A simple enough reminder, but one that I feel like I need in these early stages. I feel like, in some ways, I’m very much a creature of habit, and as my habits currently do not include writing, this reminder will help me to actually do some. Otherwise, the likelihood that I would just forget to keep up with this is actually pretty strong. I’d come home night after night and settle into my normal routine which I would describe for you here, but is so incredibly boring and bland that I’d be ashamed to even put it into words.

OK, fine, it’s: dinner (make, eat, clean up after), Netflix, social media, iPad games, maybe play a little guitar. Basic Bitch 101. What can I say, I have always enjoyed my lazy down time.

So considering I spend a lot of time in my TV room, where the coffee table with said note resides, I see it every time I come in here. And I hope this will be good, I hope. It’s not motivation, or dedication, or inspiration, it’s just a reminder.

Don’t forget.

Don’t put it off.

Netflix and Facebook and Candy Crush will all still be there in fifteen minutes…or half an hour…or an hour.

Write something.

 

Well I’m Back

January 22, 2019

I’m giving this a shot one more time. Writing. It’s something I’ve tried numerous times before and always seem to fail at. And by fail I mean give up on. I’ve always been a prodigious reader, ever since I was a wee lad; anyone who knows me knows this. And along with that, I’ve always had at least some level of interest in trying to write, and that’s something I’ve been less prodigious at. It’s very possible that I don’t have the correct gene, the correct combination of motivation and dedication to make it happen.

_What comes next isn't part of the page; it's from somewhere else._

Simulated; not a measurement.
{"property": "segregation of a dopant, solute or vacancy to a planar fault", "host": "Al3Sc", "host_structure": "L1₂", "fault": "superlattice intrinsic stacking fault on (1 1 1), with a shift of 1/3[-1 -1 2]", "guest": "Si on a site of Al", "series": ["Guests on sites of Al at the superlattice intrinsic stacking fault on (1 1 1), with a shift of 1/3[-1 -1 2] in L1₂ Al3Sc"], "definition": "A segregation energy is that of the cell with the guest at a site, less that with it at the reference, 10.6 Å from the fault's middle. A negative one means that the fault binds the guest.", "method": "r²SCAN, with plane waves and PAW, in a fixed periodic cell of 120 sites, in which the faults lie 24 Å apart and the guest 10.0 Å from its images. The learned potential PET-MAD, which knows no charge, relaxed 15 starts, with the guest or its neighbours pushed off each site. r²SCAN relaxed every atom, from each ideal site, keeping each start's symmetry. The plane waves faded out smoothly about a cutoff of 330 eV, with Gaussian smearing of 0.2 eV, and energies are taken to zero width. It was relaxed on 3×3×1 k-points, and its energy is on 7×7×2. The DFT code's search for lower electronic states ran on each final structure, on the coarser mesh, and included magnetic ones. PBEsol and RPBE repeated the main sites as single points on r²SCAN's structures, at 300 and 300 eV. The structures were scaled by 0.996 for PBEsol and 1.013 for RPBE, which brings the pure host to that functional's own volume. There is no spin–orbit coupling, and no vibration or temperature. Neighbours are listed out to 3.53 Å, or to 1.22 times the nearest one's distance if that is more.", "known_errors": "These segregation energies haven't been checked against measurements. Wider or longer cells, or denser k-meshes, moved the energies of ten substitutional solutes in nonmagnetic elemental metals by 0.005 eV (5%) on average, and at most by 0.02. Larger cells weren't tried in compounds. A search with three times the starts and no symmetry changed one of 13 cases drawn at random, none of them an interstitial, by over 0.01 eV. That was Ni in TiN, by 0.06, which can leave its site in several directions. A metal's expansion is an estimate, corrected by the finer mesh's stress and a guessed stiffness, and can differ by 0.05 Å from its relaxed structure's.", "segregation_energy_on_the_site_nearest_the_fault's_middle_eV": {"r2SCAN": -0.139, "PBEsol": -0.09, "RPBE": -0.136}, "agreement": "The methods agree on the sign. They span 0.049, or 40% of their mean size.", "sites": [{"height_ang": 1.16, "segregation_energy_eV": {"r2SCAN": -0.139, "PBEsol": -0.09, "RPBE": -0.136}, "r2SCAN": {"without_the_guest": {"neighbours_ang": "2 Al at 2.744, 2 Al at 2.832, 2 Al at 2.854, 2 Sc at 2.891, 1 Sc at 2.910, 1 Sc at 2.919, 2 Al at 3.036", "bader_charge_e": -0.47}, "neighbours_ang": "2 Al at 2.627, 2 Al at 2.812, 2 Sc at 2.830, 1 Al at 2.830, 1 Al at 2.836, 1 Sc at 2.890, 1 Sc at 2.895, 2 Al at 3.212", "move_off_the_site_ang": 0.13, "bader_charge_e": -2.0, "segregation_on_the_coarser_mesh_eV": -0.132}}, {"height_ang": 3.5, "segregation_energy_eV": {"r2SCAN": 0.006, "PBEsol": -0.003, "RPBE": -0.006}, "r2SCAN": {"without_the_guest": {"neighbours_ang": "2 Al at 2.854, 2 Al at 2.877, 1 Sc at 2.881, 2 Al at 2.886, 3 Sc at 2.890, 2 Al at 2.903", "bader_charge_e": -0.37}, "neighbours_ang": "2 Sc at 2.814, 2 Sc at 2.827, 3 Al at 2.870, 1 Al at 2.875, 2 Al at 2.888, 2 Al at 2.952", "move_off_the_site_ang": 0.04, "bader_charge_e": -1.61, "segregation_on_the_coarser_mesh_eV": -0.013}}, {"height_ang": 5.86, "segregation_energy_eV": {"r2SCAN": -0.021}, "r2SCAN": {"without_the_guest": {"neighbours_ang": "6 Al at 2.888, 4 Sc at 2.892, 2 Al at 2.891", "bader_charge_e": -0.43}, "neighbours_ang": "1 Sc at 2.813, 3 Sc at 2.827, 2 Al at 2.893, 4 Al at 2.908, 2 Al at 2.914", "move_off_the_site_ang": 0.01, "bader_charge_e": -1.6, "segregation_on_the_coarser_mesh_eV": -0.033}}, {"height_ang": 8.22, "segregation_energy_eV": {"r2SCAN": 0.0}, "r2SCAN": {"without_the_guest": {"neighbours_ang": "8 Al at 2.890, 3 Sc at 2.891, 1 Sc at 2.902", "bader_charge_e": -0.42}, "neighbours_ang": "3 Sc at 2.827, 1 Sc at 2.833, 6 Al at 2.904, 2 Al at 2.915", "move_off_the_site_ang": 0.0, "bader_charge_e": -1.6, "segregation_on_the_coarser_mesh_eV": -0.012}}, {"height_ang": 10.58, "role": "the reference", "stands_at_eV": 0.0, "r2SCAN": {"without_the_guest": {"neighbours_ang": "8 Al at 2.891, 4 Sc at 2.890", "bader_charge_e": -0.42}, "neighbours_ang": "4 Sc at 2.826, 5 Al at 2.905, 3 Al at 2.909", "move_off_the_site_ang": 0.0, "bader_charge_e": -1.6}}], "change_in_the_fault's_energy_for_each_percent_of_those_sites_mJ_per_m2": {"about": "It's an estimate for dilute guests spread at random, with no segregation. One part sums the energies on the 6 atomic planes of Al nearest the fault, and is uncertain by about 0.5, from the reference alone. The other is from the fault's own stress, as each per cent changes the lattice by −0.054%, taken as alike along all axes.", "r2SCAN": -3.1, "its_parts": {"from_the_sites": -5.1, "from_the_lattice": 2.0}}, "relaxation_volume_at_the_reference_from_the_cell's_pressure_r2SCAN_ang3": -3.7, "clean_fault_r2SCAN": {"energy_mJ_per_m2": 224, "expansion_along_the_normal_ang": -0.08, "volume_for_each_site_ang3": 17.03}, "perfect_crystal_r2SCAN": {"space_group": "Pm-3m (221)", "unstrained_cell_to_which_the_indices_refer": {"a_ang": 4.087, "b_ang": 4.087, "c_ang": 4.087, "alpha": 90.0, "beta": 90.0, "gamma": 90.0}, "bulk_modulus_at_fixed_shape_and_sites_GPa": 94}, "structures_r2SCAN": {"about": "The atoms are those nearest the guest, in Å from it, with z along the fault's normal.", "cell_ang": [[8.669, -5.005, 0.0], [0.0, 10.01, 0.0], [-2.89, -1.668, 23.551]], "at_a_height_of_1.16_ang": ["Si 0.000 0.000 0.000", "Al -1.277 2.295 -0.004", "Al -2.629 -0.045 -0.005", "Al 0.093 1.525 -2.358", "Al -1.277 -0.845 -2.360", "Sc 1.606 2.327 -0.027", "Al 0.182 1.571 2.347", "Sc -1.214 -2.558 -0.028", "Al -1.273 -0.948 2.350", "Sc 1.595 -0.923 -2.227", "Sc 1.596 -0.926 2.231", "Al 3.210 -0.054 -0.004", "Al 1.651 -2.757 -0.003", "Al -2.640 1.521 -2.348", "Al -2.720 1.566 2.334", "Al 3.071 1.559 2.328", "Al 0.182 -3.444 2.327", "Al 3.151 1.515 -2.339", "Al 0.261 -3.490 -2.338", "Al 0.196 -0.114 -4.670", "Sc -4.156 2.397 -0.027", "Sc -1.254 4.058 -2.317", "Sc -1.258 4.056 2.322", "Sc -4.145 -0.946 2.322", "Sc -1.262 0.727 4.679", "Al -2.692 -3.442 2.322", "Al 1.631 0.720 4.673", "Al 0.190 -1.775 4.674", "Al 1.633 4.138 -2.338", "Al 0.267 -5.088 -0.005"], "at_the_reference": ["Si 0.000 0.000 0.000", "Sc -1.415 0.818 -2.303", "Sc 1.412 -0.817 2.309", "Sc -1.415 -2.448 0.001", "Sc 1.413 2.449 0.000", "Al 0.014 -1.677 -2.369", "Al -0.016 1.677 2.372", "Al 1.460 0.826 -2.371", "Al 2.907 -0.005 -0.010", "Al 1.458 -2.515 -0.011", "Al -1.463 -0.828 2.374", "Al -1.461 2.517 0.012", "Al -2.910 0.006 0.014", "Al 2.884 1.667 2.358", "Al -2.890 -1.665 -2.355", "Al -0.004 -3.334 2.358", "Al -0.002 3.336 -2.355", "Al 2.892 -1.668 -2.359", "Al -2.897 1.670 2.362", "Al -0.004 1.665 -4.711", "Al 2.880 -3.334 2.357", "Al -2.883 3.335 -2.354", "Al -1.443 -0.829 -4.713", "Al 2.891 3.335 -2.350", "Al -0.003 -1.666 4.716", "Al 1.439 0.833 4.717", "Al -2.894 -3.334 2.353", "Sc 4.334 -2.502 0.001", "Sc 1.446 -4.173 -2.355", "Al -0.002 -5.005 0.002"]}, "run_times": ["r²SCAN relaxation of the perfect crystal, in the DFT code (4 atoms): 14 s on 8 vCPUs (AMD EPYC).", "a search of a boundary's structures on the learned potential PET-MAD (40 atoms): 38 s on 16 vCPUs (Intel Xeon).", "r²SCAN relaxation of a fault, with single points of it and of the perfect crystal, in the DFT code (40 atoms): 290 s on 16 vCPUs (AMD EPYC).", "a search of a guest's sites and forms on the learned potential PET-MAD (120 atoms): 32 s on 16 vCPUs (AMD EPYC).", "r²SCAN runs of the wide cell without a guest, in the DFT code, 2 runs (120 atoms): 49 to 127 s each on 16 vCPUs (AMD EPYC).", "r²SCAN relaxation and single point of a guest at one site, in the DFT code, 5 runs (120 atoms): 311 to 1,989 s each on 16 vCPUs (AMD EPYC, Intel Xeon).", "PBEsol search for the perfect crystal's volume, in the DFT code (4 atoms): 5 s on 8 vCPUs (AMD EPYC).", "PBEsol single points on r²SCAN's structures, in the DFT code, 3 runs (120 atoms): 237 to 616 s each on 16 vCPUs (Intel Xeon, Intel Xeon 6975P-C).", "RPBE search for the perfect crystal's volume, in the DFT code (4 atoms): 6 s on 8 vCPUs (AMD EPYC).", "RPBE single points on r²SCAN's structures, in the DFT code, 3 runs (120 atoms): 274 to 635 s each on 16 vCPUs (Intel Xeon, Intel Xeon 6975P-C)."]}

I’ve lost count of how many times I’ve sat in front of a computer (or typewriter, way back in the day) staring blankly at a Word document (or piece of paper), trying to make some kind of magic happen. I’ve never been short on ideas for stories I want to try and write, but somewhere between my brain and my fingers it all gets lost. Sometimes in the inability to fully flesh out my thoughts, but  ore often, I think, in my desire to “get it right the first time”. I think that causes my brain to gridlock, and that’s a mindset I need to get myself out of. Embrace mistakes, embrace rewrites!

But let’s not put the cart before the horse. First things first, I have to see if I can get myself back in the habit of writing. If you, imaginary audience, were to scroll down just a few posts in this long neglected blog, you’d see I’ve written a very similar attempt at self motivation something like a half dozen or so years ago. Which was, coincidentally enough, one of the last posts I wrote for this blog.

(Side note: part of me wants to go back and reread my earlier blogging years, but another equally as large part feels like I would just be mortified. It’ll be curious to see which side wins out.)

Where was I?

Oh yes, getting back to writing. Like anything one wishes to get better at, I think this will be an endeavor that will require practice and dedication. Eventually, my end game is to write a book. I don’t care if it’s complete crap, I just want to be able to say that I finished one. (That last statement is of course partly a lie: Of course I care if it’s complete crap, I will be hoping that the crapiness quotient is somewhere below 100%.) But I also realize that if I were to jump right into trying to write a novel, I will fail. I’ll find myself staring at that screen, losing my motivation, and once again eventually just letting it slip away.

So henceforth, I’m back here. To practice. To work out whatever part of my brain musculature that will allow me to see hurdles as challenges to overcome rather than reasons to stop. To write…something, anything. That’s my challenge to myself. To try to write something here on this blog at least a few times a week, no matter what it is, as long as it’s something. To not be afraid that the words I’m putting down aren’t the right ones, because even the wrong words are better than none at all. The wrong words can be corrected, but there’s nothing you can do with nothing.